At first, Smith didn’t think he would be eligible for an assistance dog after hearing about Can Do Canines because of how well he functioned without one. However, because Smith takes out his cochlear implants at night and isn’t able to hear for periods of time, he applied and was later deemed a qualified candidate.
“There are moments when I don’t hear. So, having the dog next to me and alerting me to sounds that are important and crucial in life is good,” Smith said.
Two years after initially applying, Cinco was matched with Smith.

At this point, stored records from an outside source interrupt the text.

According to B2GP-PLYP-D3(BJ)//ωB97X-D3(BJ), the gas-phase dissociative electron attachment e⁻ + AlH2Ph → AlHPh + H⁻ (remark: not checked against measurements) has a 0 K thermochemical limit for the reaction of 3.04 eV.
At the r2SCAN-D4//ωB97X-D3(BJ) level, the gas-phase dissociative ionization e⁻ + CH2=CMeCOOMe → CH3C(CH2)CO + OCH3⁺ (rearranged) + 2 e⁻ (parent molecule: methyl methacrylate) shows a 0 K thermochemical limit for the reaction of 11.39 eV.
At the PBE0-D3(BJ)//ωB97X-D3(BJ) level, the gas-phase dissociative electron attachment e⁻ + SiMe(OSiH3) → Si(OSiH3) + CH3⁻ (remark: not checked against measurements) shows a 0 K thermochemical limit for the reaction of 3.14 eV.
At the r2SCAN-D4//ωB97X-D3(BJ) level, gas-phase negative ion formation via e⁻ + MoFCl3 → MoFCl2 + Cl⁻ (remark: not checked against measurements) shows a 0 K thermochemical limit for the reaction of 0.05 eV.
Calculated properties

| compound | system | method | remark | result |
|---|---|---|---|---|
| Pd(111) on BaO-ended BaSnO3(001) (cubic perovskite structure) | - | r2SCAN+rVV10 with HSE06 band edges | - | electron injection barrier 0.47 eV |
| LaInO3/BaZrO3 heterojunction on LaInO3(001) | - | a dielectric-dependent hybrid with spin–orbit coupling | this method failed a lab check: barrier for electrons | conduction band offset Ec(BaZrO3) − Ec(LaInO3) -0.004 eV |
| AlAs (110) with a Cu overlayer | - | r²SCAN | - | interfacial energy per unit area (γ_int) 1.19 J m⁻² |
| GaN (0001) with a LaB6 overlayer | - | r2SCAN with HSE06 band edges | this method failed its lab check | electron injection barrier 0.51 eV; hole injection barrier 2.64 eV |
| a-ZrO2/crystalline CrRu interface, interfacial oxygen 4.5 nm⁻² | - | r2SCAN with HSE06 band edges | a learned potential made the glass; doubtful | hole injection barrier 3.48 eV |
| kesterite Cu2ZnGeTe4 (001)/tetragonal Sr3Ti2O7 (001) | - | r2SCAN+rVV10 with HSE06 band edges | - | valence band offset Ev(Cu2ZnGeTe4) − Ev(Sr3Ti2O7) 1.83 eV; conduction band offset Ec(Cu2ZnGeTe4) − Ec(Sr3Ti2O7) -1.24 eV |
| largely disordered Pd3Be on amorphous ZrO2 with 4.5 O/nm² between them | - | r2SCAN with HSE06 band edges | a learned potential made the glass; doubtful | hole injection barrier 2.576 eV |
| film of chalcopyrite CuAlTe2 (001) on tetragonal InGaSb2 (100) [zincblende (110)] | - | r2SCAN+rVV10 | - | work per unit area to separate the interface into two free surfaces 0.52 J m⁻²; shortest nearest-neighbor distance across the interface 2.59 Å; interface dipole potential step ΔV 0.65 eV |
| Pm-3m TiRe(100) on P4/mmm MnGa(001) | - | r2SCAN+rVV10 | - | work per unit area to separate the interface into two free surfaces 4.50 J m⁻²; shortest nearest-neighbor distance across the interface 2.38 Å |
| Sn (100)–tetragonal zirconia-structured HfO2 (101) interface | - | r2SCAN+rVV10 | - | equilibrium interface separation deq 2.35 Å |
| bilayer with TeO2 on top of HfS3 | - | r2SCAN+rVV10 with HSE06 band edges | - | conduction band offset Ec(TeO2) − Ec(HfS3) 1.688 eV |
| interstitial H at the Ge/Si(110) interface | sheet concentration of 1.59×10¹⁴ atoms/cm² | HSE | - | energy of segregation from the silicon interior to the interface 0.04 eV; energy of segregation from the germanium interior to the interface 0.06 eV; partition energy ΔE_part (in Ge relative to in Si) -0.02 eV |
| a-SiO2/Lu3W interface | - | r2SCAN with HSE06 band edges | a learned potential made the glass; doubtful | hole injection barrier 5.98 eV |
| GaN (000-1) with a Zr3Ir overlayer | - | r2SCAN with HSE06 band edges | this method failed its lab check | electron injection barrier 0.67 eV; hole injection barrier 2.49 eV |
| film of tetragonal SnO2 (101) on orthorhombic Mg2SiO4 (100) | - | r2SCAN+rVV10 | - | work per unit area to separate the interface into two free surfaces 1.83 J m⁻²; shortest nearest-neighbor distance across the interface 1.96 Å; interface dipole potential step ΔV 2.20 eV |
| Nb3Co on amorphous HfO2 | - | r²SCAN | a learned potential made the glass | vacuum work function of the electrode cleaved from the insulator 3.871 eV; work of adhesion Wad for rigid separation 3.015 J m⁻² |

Cinco assists Smith with tasks like waking him up in the morning and alerting him to specific noises that may happen overnight when his cochlear implants are out. Smith also likes to study Jewish texts and tends to take out his hearing devices to focus. In an event where Smith needs to attend to a noise happening in the house while he studies, like knocking at the door or one of his young children needing him, Cinco can usher him toward the noise.
“It makes the job that I’m doing a lot more efficient and calmer and less stressful,” Smith said.
Cinco has also forged a deep connection with the rest of Smith’s family. Smith, who has five kids, said Cinco handles all the stimulation very well. In particular, Smith’s youngest child has a close bond with Cinco, even going so far as to stop crying whenever she holds onto the dog’s leash.
“One thing I can almost guarantee that will stop her [Smith’s youngest child] from crying is if you give her the leash,” Smith said. “If you give her the leash and she hold onto the leash, she’ll stop. It’s unbelievable.”
Now, almost a year and a half later with Cinco, Smith, a self-proclaimed canine-lover, considers her a “very special dog.”